(Document segment)
/---

While most American Muslims will celebrate Eid al-Fitr on Friday
(Sept. 10), in this time of inflamed tensions and rampant anti-Muslim
sentiment, some are worried that outsiders might mistake the holiday
festivities for celebrations of the 9/11 attacks, and see it as a
provocation.
In most Muslim-majority countries, Eid al-Fitr lasts a few days and
virtually consumes society.
In America, Islam’s minority status means festivities are less
pronounced, with work and school responsibilities limiting time for
celebration.
Still, in many cities, Eid observances are easy to spot. Muslims don
their best clothes, from traditional ethnic garb to three-piece suits,
and fill mosques and rented ballrooms beyond capacity. To contend with
traffic, many municipalities dispatch extra police officers to direct.
Prayers are followed by visits with friends and families.
While this is the first time that a major Muslim holiday and 9/11
have overlapped since the 2001 terrorist attacks, similar
misunderstandings have occurred. Last year, Sajid Master, a perfume
store owner in Houston, posted a flier on his door announcing he would
be closed on Sept. 11 to observe the death of Imam Ali, a revered figure
in Shia Islam.
Someone took a picture of the flier and sent it around the Internet
claiming that Imam Ali was one of the 9/11 terrorists. In fact, none of
the 9/11 terrorists was named Ali, but Master received angry phone calls
and death threats.
More recently, the proposed construction of an Islamic cultural
center two blocks north of Ground Zero has sparked vitriolic opposition,
drawing mosques — and Muslims — around the country into similar
conflicts.
Indeed, the list of Islamophobic acts is long and getting longer. In
August, a mosque construction site in Tennessee was torched and shot at,
as was a small-town mosque in western New York. Also in August, a Muslim
New York City cab driver was knifed in what police are calling a hate
crime. A Florida church plans to burn Qurans on Sept. 11.
It’s no surprise, then, that Muslim American advocacy groups are
urging caution this year.
“I don’t think anybody is suggesting prayers be moved, but social
gatherings and other community events probably shouldn’t be held on
9/11,” said Ibrahim Hooper, a spokesman for the Council on
American-Islamic Relations.
The Muslim Public Affairs Council has alerted police departments and
the FBI about the overlap.
“The recent spike in hate crimes against Muslims has underscored the
dangers,” said Alejandro Beutel, the council’s government affairs
officer, adding that law enforcement is taking seriously the potential
for violence.
The Islamic Society of North America is urging Muslims to clean up
parks, volunteer at soup kitchens, and do similar charitable acts on
9/11.
“On Sept. 11, let’s show that we can rise above prejudice and hatred
and be the kind of conscientious citizens who give back to our country
through a national `Muslim Serve’ campaign,” the organization said in an
announcement.
And the New York-based Islamic Circle of America is telling local
chapters not to schedule annual “Muslim Family Days,” traditionally held
at Six Flags Amusement Parks on Eid weekends, on 9/11. Instead, Muslim
Family Day will be held later.

\---

(Directions for this task) List every Muslim organization that the article about Eid al-Fitr and 9/11 mentions by name.

(Data below)
/---

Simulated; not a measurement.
{"layers_of": "CO", "formula": "CO", "series": "Only the coverage changes.", "face": "Ru(0001)", "about": "Part of a network of reactions for the thermal atomic layer deposition of Ru on itself. The slab was cut from the crystal at rev-vdW-DF2's lattice (a = 2.711, c = 4.276 Å), and is 6.4 Å thick, with its lowest 50% of atoms held. In rev-vdW-DF2's tests of this slab with Cl, CO and an adatom, a finer k-mesh than the energies' moved an energy of adsorption by up to 0.01 eV (0.5%), a wider cell (where the site was the same) by 0.01 eV (0.6%), and more held layers by 0.07 eV (3.3%), where the percentages are of those energies' mean size.", "method": "Plane-wave PAW DFT in our DFT code. rev-vdW-DF2 made the structures and vibrations, from starts that learned potentials proposed, and r²SCAN+rVV10, optB88-vdW and RPBE are single points on those structures. optB88-vdW is close kin to rev-vdW-DF2, so their agreement shows little. RPBE has no dispersion, so it binds large fragments too weakly, to the slab and to each other. A star marks what is adsorbed. Energies are electronic, with no zero-point energy unless they say so. PET-MAD ran with D3 dispersion. The slab is Ru64, with its lowest 32 atoms held, in a cell of 1.02 nm² by 22.5 Å, with a dipole correction. Its k-mesh is 2×2 shifted for structures and 3×3 shifted for energies, which are extrapolated from a Gaussian smearing of 0.2 eV. Each energy had a search for lower electronic states. rev-vdW-DF2's also tested for a magnet, and the other methods have spin only where it found one. Each layer is the lowest that was found with every copy whole and touching the slab, and with no atom of the slab over about 1.8 Å from its site. It has to repeat with the cell, so an order that doesn't fit is missed. Copies may not come within bonding distance, of about 1.25 single bonds, except by metal, Si or B atoms, or as bare P. Nothing here tests a layer against breaking up, or against a compound of the film.", "known_errors": ["Against 9 binding energies of H, O and small molecules on Ru, Rh and Ir, derived from measurements, the mean absolute error was 0.33 eV (29% of the mean size) in rev-vdW-DF2, 0.49 (43%) in r²SCAN+rVV10, 0.33 (29%) in optB88-vdW and 0.29 (25%) in RPBE. In rev-vdW-DF2, all of them were too strong. RPBE's error is mostly that of NH₃ and two alkanes, which it binds too weakly or not at all. In rev-vdW-DF2, 7 differences between them of over 0.2 eV (0.61 on average) were 25% off, and 100% had the right sign. So rev-vdW-DF2 missed our pass mark (0.2 eV and 25%, with differences under 50% off and 85% right in sign). Trends between faces are barely tested. No measured case had a halogen, a precursor or a large ligand, or was on Mo or a compound.", "Against the 7 densest layers seen in vacuum on Ru and Rh, the mean absolute error was 0.10 of a layer (17% of the mean size) in rev-vdW-DF2, 0.14 (23%) in r²SCAN+rVV10, 0.10 (17%) in optB88-vdW and 0.08 (14%) in RPBE. Ours end where one more molecule binds by under 30 kT, partly at assumed temperatures, and Cl's and Br's were 56% and 31% too dense in rev-vdW-DF2, though slow sticking may limit the measured ones. Against 2 measured falls of binding with coverage on Ru, the mean absolute error was 0.18 eV (41% of the mean size) in rev-vdW-DF2, 0.15 (34%) in r²SCAN+rVV10, 0.18 (40%) in optB88-vdW and 0.07 (16%) in RPBE. So rev-vdW-DF2 met our pass mark (20% in the layers, and 0.2 eV and 50% in the falls). No measured case was of a large ligand, or on Mo or a compound.", "For 42 random fragments and faces, a search twice as long from another seed differed by 0.010 eV a copy on average over 216 counts (4% of their mean change with coverage), and 0.24 at worst, where no atom of the slab had moved by over 0.8 Å. Where one had, it was 0.037 eV a copy on average over 69 counts (11% of their mean change with coverage), and 0.23 at worst.", "In 54 random cases with no spin in the narrower cells, VASP's r²SCAN+rVV10 gave the changes in a copy's mean energy with coverage within 0.011 eV of this program's on average (2.4% of their mean size), and 0.05 eV at worst."], "search": "At each count the learned potential PET-MAD began 64 to 96 relaxations, of ordered and random arrangements and of changes to the lowest. Another learned potential also ranked the lowest, with short anneals. DFT relaxed up to 4 of each count, and a lower one may exist.", "reaction": "CO(g) → CO*", "how_to_read": "A further copy's energy is the mean for those added since the row before. Structures have z from the clean slab's highest atom. Only the last listed copy vibrates, with everything else still, and it needn't be a typical one.", "clean_face_in_rev-vdW-DF2": {"sides_Å": [[10.84, 0.0], [-5.42, 9.39]], "repeats_of_its_smallest_cell": 16, "work_function_eV": 5.3, "highest_atoms_Å": "Ru 0.01 1.56 -2.06; Ru -1.35 3.91 -2.06; Ru -2.70 6.26 -2.06; Ru -4.06 8.60 -2.06; Ru 2.72 1.56 -2.06; Ru 1.36 3.91 -2.06; Ru 0.01 6.26 -2.06; Ru -1.35 8.60 -2.06; Ru 5.43 1.56 -2.06; Ru 4.07 3.91 -2.06; Ru 2.72 6.26 -2.06; Ru 1.36 8.60 -2.06; Ru 8.14 1.56 -2.06; Ru 6.78 3.91 -2.06; Ru 5.43 6.26 -2.06; Ru 4.07 8.60 -2.06; Ru 1.36 0.78 0.00; Ru 0.00 3.13 0.00; Ru -1.35 5.48 0.00; Ru -2.71 7.82 0.00; Ru 4.07 0.78 0.00; Ru 2.71 3.13 0.00; Ru 1.36 5.48 0.00; Ru 0.00 7.82 0.00; Ru 6.78 0.78 0.00; Ru 5.42 3.13 0.00; Ru 4.07 5.48 0.00; Ru 2.71 7.82 0.00; Ru 9.49 0.78 0.00; Ru 8.13 3.13 0.00; Ru 6.78 5.48 0.00; Ru 5.42 7.82 0.00"}, "layers": [{"copies": 1, "per_nm²": 1.0, "each_further_copy_eV": {"rev-vdW-DF2": -2.03, "r²SCAN+rVV10": -2.22, "optB88-vdW": -1.99, "RPBE": -1.65, "range": "0.57 eV, 29% of their mean size (0.23 eV without RPBE)", "signs": "agree"}, "in_rev-vdW-DF2": {"copies_by_their_bonds": {"C to 1 Ru": 1}, "bonds_to_the_slab_Å": {"C–Ru": "1.89"}, "mean_bader_charge_e": -0.24, "work_function_eV": 5.49, "largest_move_of_a_slab_atom_Å": 0.12, "the_last_copy's_wavenumbers_cm-1": "46 49 404 405 428 1955", "structure_Å": "C -2.73 7.83 2.01; O -2.74 7.84 3.17"}}, {"copies": 4, "per_nm²": 3.9, "each_further_copy_eV": {"rev-vdW-DF2": -2.01, "r²SCAN+rVV10": -2.19, "optB88-vdW": -1.97, "RPBE": -1.61, "range": "0.58 eV, 30% of their mean size (0.22 eV without RPBE)", "signs": "agree"}, "mean_of_all_copies_eV": {"rev-vdW-DF2": -2.01, "r²SCAN+rVV10": -2.2, "optB88-vdW": -1.97, "RPBE": -1.62}, "in_rev-vdW-DF2": {"copies_by_their_bonds": {"C to 1 Ru": 4}, "bonds_to_the_slab_Å": {"C–Ru": "1.89"}, "to_the_nearest_other_copy_Å": "4.69", "mean_bader_charge_e": -0.23, "work_function_eV": 5.94, "largest_move_of_a_slab_atom_Å": 0.12, "the_last_copy's_wavenumbers_cm-1": "45 48 404 406 425 1959", "structure_Å": "C -2.73 7.82 2.01; O -2.75 7.81 3.17; C -0.02 3.13 2.01; O -0.04 3.12 3.17; C 6.76 0.77 2.01; O 6.74 0.76 3.17; C 4.05 5.47 2.01; O 4.02 5.47 3.17"}}, {"copies": 6, "per_nm²": 5.9, "each_further_copy_eV": {"rev-vdW-DF2": -1.92, "r²SCAN+rVV10": -2.09, "optB88-vdW": -1.89, "RPBE": -1.41, "range": "0.68 eV, 37% of their mean size (0.20 eV without RPBE)", "signs": "agree"}, "mean_of_all_copies_eV": {"rev-vdW-DF2": -1.98, "r²SCAN+rVV10": -2.16, "optB88-vdW": -1.94, "RPBE": -1.55}, "in_rev-vdW-DF2": {"copies_by_their_bonds": {"C to 1 Ru": 6}, "bonds_to_the_slab_Å": {"C–Ru": "1.89 to 1.90"}, "to_the_nearest_other_copy_Å": "3.21 to 4.18", "mean_bader_charge_e": -0.22, "work_function_eV": 6.17, "largest_move_of_a_slab_atom_Å": 0.11, "the_last_copy's_wavenumbers_cm-1": "52 61 396 403 419 1955", "structure_Å": "C 5.16 7.87 1.98; O 5.02 7.89 3.13; C -0.28 2.98 1.98; O -0.42 2.90 3.12; C 6.76 0.77 2.01; O 6.76 0.75 3.16; C -2.47 7.85 1.99; O -2.35 7.87 3.14; C 2.99 2.96 1.97; O 3.12 2.88 3.12; C 1.35 5.80 1.98; O 1.34 5.96 3.12"}}, {"copies": 8, "per_nm²": 7.9, "each_further_copy_eV": {"rev-vdW-DF2": -1.81, "r²SCAN+rVV10": -1.98, "optB88-vdW": -1.77, "RPBE": -1.2, "range": "0.78 eV, 46% of their mean size (0.21 eV without RPBE)", "signs": "agree"}, "mean_of_all_copies_eV": {"rev-vdW-DF2": -1.94, "r²SCAN+rVV10": -2.12, "optB88-vdW": -1.9, "RPBE": -1.46}, "in_rev-vdW-DF2": {"copies_by_their_bonds": {"C to 1 Ru": 8}, "bonds_to_the_slab_Å": {"C–Ru": "1.90"}, "to_the_nearest_other_copy_Å": "3.09 to 3.94", "mean_bader_charge_e": -0.21, "work_function_eV": 6.34, "largest_move_of_a_slab_atom_Å": 0.12, "the_last_copy's_wavenumbers_cm-1":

\---

(Exercise answer)
- Council on American-Islamic Relations
- Muslim Public Affairs Council
- Islamic Society of North America
- Islamic Circle of America